> **QUESTIONS TO ANSWER**
1/ According to the forum thread on broken encoding in Outlook .msg files, which function did the commenter overload with some success?
2/ List the three values, each with its property name, that the forum thread on broken encoding gives for MessageCodePage.

> **EXCERPT TO READ**
<<<<
Sicos1977 / MSGReader

C# Outlook MSG file reader without the need for Outlook
http://sicos1977.github.io/MSGReader
MIT License
490 stars 168 forks source link

Broken Encoding when parsing Outlook .msg files #294

Closed lubko closed 2 years ago

lubko commented 2 years ago

When attached file's filename contain diacritics, example "plnění před uveřejněním.docx" the output string is broken.

I had some success overloading the "LoadStorage" function and reading the filename such as: MessageCodePage.GetString(CFStream.GetData())

InternetCodePage might work as well, but i did get some \uXXXX in the output, so i believe MessageCodePage works better. I my case the MessageCodePage has been BodyName = "iso-8859-2", CodePage = 1250, HeaderName = "windows-1250" while InternetCodePage has been BodyName = "iso-8859-2", CodePage = 28592, HeaderName = "iso-8859-2"

Curiously there was the same issue with msg.Recipients, while ie msg.Headers.Cc had user names readable just fine.
>>>>
> **DATASET ENTRIES**
<<<<
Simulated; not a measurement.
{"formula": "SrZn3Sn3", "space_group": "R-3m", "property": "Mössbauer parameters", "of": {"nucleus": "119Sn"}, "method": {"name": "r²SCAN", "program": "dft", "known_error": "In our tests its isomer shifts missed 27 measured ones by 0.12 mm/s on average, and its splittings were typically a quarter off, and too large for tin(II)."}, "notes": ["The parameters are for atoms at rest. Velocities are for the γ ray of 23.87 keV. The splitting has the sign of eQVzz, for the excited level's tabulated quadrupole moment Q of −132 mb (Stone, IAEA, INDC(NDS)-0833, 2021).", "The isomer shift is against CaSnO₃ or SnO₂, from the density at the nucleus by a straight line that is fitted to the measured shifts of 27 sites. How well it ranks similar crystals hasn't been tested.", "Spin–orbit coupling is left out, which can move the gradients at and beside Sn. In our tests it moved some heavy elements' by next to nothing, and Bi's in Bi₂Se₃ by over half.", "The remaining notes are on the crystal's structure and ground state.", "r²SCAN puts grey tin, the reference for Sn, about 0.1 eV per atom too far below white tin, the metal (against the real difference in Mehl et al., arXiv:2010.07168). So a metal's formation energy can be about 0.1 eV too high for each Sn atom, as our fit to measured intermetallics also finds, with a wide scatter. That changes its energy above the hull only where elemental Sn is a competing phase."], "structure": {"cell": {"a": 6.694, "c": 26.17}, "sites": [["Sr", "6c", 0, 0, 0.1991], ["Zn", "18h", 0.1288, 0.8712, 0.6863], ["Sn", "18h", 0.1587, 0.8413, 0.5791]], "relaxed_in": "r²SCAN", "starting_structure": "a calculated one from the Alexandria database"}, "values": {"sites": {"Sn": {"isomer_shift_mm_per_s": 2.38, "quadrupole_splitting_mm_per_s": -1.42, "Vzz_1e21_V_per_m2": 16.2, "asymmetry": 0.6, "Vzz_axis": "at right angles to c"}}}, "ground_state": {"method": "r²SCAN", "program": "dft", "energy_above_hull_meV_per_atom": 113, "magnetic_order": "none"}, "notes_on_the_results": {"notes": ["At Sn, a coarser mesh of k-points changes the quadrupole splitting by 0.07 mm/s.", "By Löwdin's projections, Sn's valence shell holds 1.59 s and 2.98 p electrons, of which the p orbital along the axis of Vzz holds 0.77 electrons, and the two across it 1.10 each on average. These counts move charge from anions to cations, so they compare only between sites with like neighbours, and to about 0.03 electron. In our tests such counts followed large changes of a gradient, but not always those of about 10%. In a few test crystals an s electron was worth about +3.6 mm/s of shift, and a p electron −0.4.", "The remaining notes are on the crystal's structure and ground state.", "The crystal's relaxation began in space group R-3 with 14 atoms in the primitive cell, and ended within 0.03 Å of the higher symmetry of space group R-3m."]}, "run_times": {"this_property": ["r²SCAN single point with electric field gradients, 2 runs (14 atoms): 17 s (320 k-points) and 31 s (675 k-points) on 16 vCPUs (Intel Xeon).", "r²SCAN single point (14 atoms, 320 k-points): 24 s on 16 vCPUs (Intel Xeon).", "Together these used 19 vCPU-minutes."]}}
>>>>
<<<<
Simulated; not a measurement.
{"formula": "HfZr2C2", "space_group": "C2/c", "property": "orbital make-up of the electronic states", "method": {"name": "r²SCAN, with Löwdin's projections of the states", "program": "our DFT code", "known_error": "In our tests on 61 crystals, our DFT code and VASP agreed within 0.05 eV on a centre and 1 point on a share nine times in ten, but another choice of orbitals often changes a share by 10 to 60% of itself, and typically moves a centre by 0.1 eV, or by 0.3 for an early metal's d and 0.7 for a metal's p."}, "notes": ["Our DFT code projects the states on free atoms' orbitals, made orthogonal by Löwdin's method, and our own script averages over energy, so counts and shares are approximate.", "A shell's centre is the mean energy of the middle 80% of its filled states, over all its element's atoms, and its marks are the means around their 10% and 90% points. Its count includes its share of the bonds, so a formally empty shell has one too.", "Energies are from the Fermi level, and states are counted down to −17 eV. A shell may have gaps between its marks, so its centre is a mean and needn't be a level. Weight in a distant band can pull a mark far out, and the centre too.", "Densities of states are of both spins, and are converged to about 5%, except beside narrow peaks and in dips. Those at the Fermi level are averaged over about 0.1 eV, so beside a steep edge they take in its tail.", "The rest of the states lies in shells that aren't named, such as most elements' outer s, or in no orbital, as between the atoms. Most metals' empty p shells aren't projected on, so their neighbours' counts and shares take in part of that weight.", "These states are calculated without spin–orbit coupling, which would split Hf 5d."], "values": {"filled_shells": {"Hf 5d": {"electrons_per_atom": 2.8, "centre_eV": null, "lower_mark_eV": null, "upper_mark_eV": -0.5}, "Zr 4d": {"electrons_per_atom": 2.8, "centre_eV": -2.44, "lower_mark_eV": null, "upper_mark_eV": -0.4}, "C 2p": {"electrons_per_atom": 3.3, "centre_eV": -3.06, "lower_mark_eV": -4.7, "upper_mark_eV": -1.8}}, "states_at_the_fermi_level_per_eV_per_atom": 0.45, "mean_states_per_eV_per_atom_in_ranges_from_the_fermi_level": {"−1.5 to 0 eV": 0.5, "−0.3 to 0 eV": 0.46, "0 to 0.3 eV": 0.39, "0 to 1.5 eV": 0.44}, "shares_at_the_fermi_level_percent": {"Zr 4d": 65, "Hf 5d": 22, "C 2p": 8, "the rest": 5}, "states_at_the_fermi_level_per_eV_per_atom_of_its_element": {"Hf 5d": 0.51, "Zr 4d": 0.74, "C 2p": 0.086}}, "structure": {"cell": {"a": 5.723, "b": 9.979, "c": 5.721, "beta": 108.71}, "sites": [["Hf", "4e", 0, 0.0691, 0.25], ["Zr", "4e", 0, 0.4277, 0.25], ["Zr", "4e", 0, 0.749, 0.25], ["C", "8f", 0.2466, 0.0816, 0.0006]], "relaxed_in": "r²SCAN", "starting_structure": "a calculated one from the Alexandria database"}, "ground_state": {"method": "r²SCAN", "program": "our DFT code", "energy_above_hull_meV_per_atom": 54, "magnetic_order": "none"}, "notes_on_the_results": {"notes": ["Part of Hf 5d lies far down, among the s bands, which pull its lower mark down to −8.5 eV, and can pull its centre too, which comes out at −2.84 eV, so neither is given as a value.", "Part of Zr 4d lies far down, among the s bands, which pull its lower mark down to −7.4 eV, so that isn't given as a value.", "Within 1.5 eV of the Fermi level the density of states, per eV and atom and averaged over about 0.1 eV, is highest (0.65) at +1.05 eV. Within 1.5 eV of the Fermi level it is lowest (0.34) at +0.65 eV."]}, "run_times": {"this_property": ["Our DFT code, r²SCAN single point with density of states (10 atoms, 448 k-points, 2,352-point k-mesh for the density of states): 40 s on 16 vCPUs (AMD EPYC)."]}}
>>>>
> **OUTPUTS FOR THE TASKS**
1/ The "LoadStorage" function.

2/ BodyName = "iso-8859-2", CodePage = 1250, HeaderName = "windows-1250"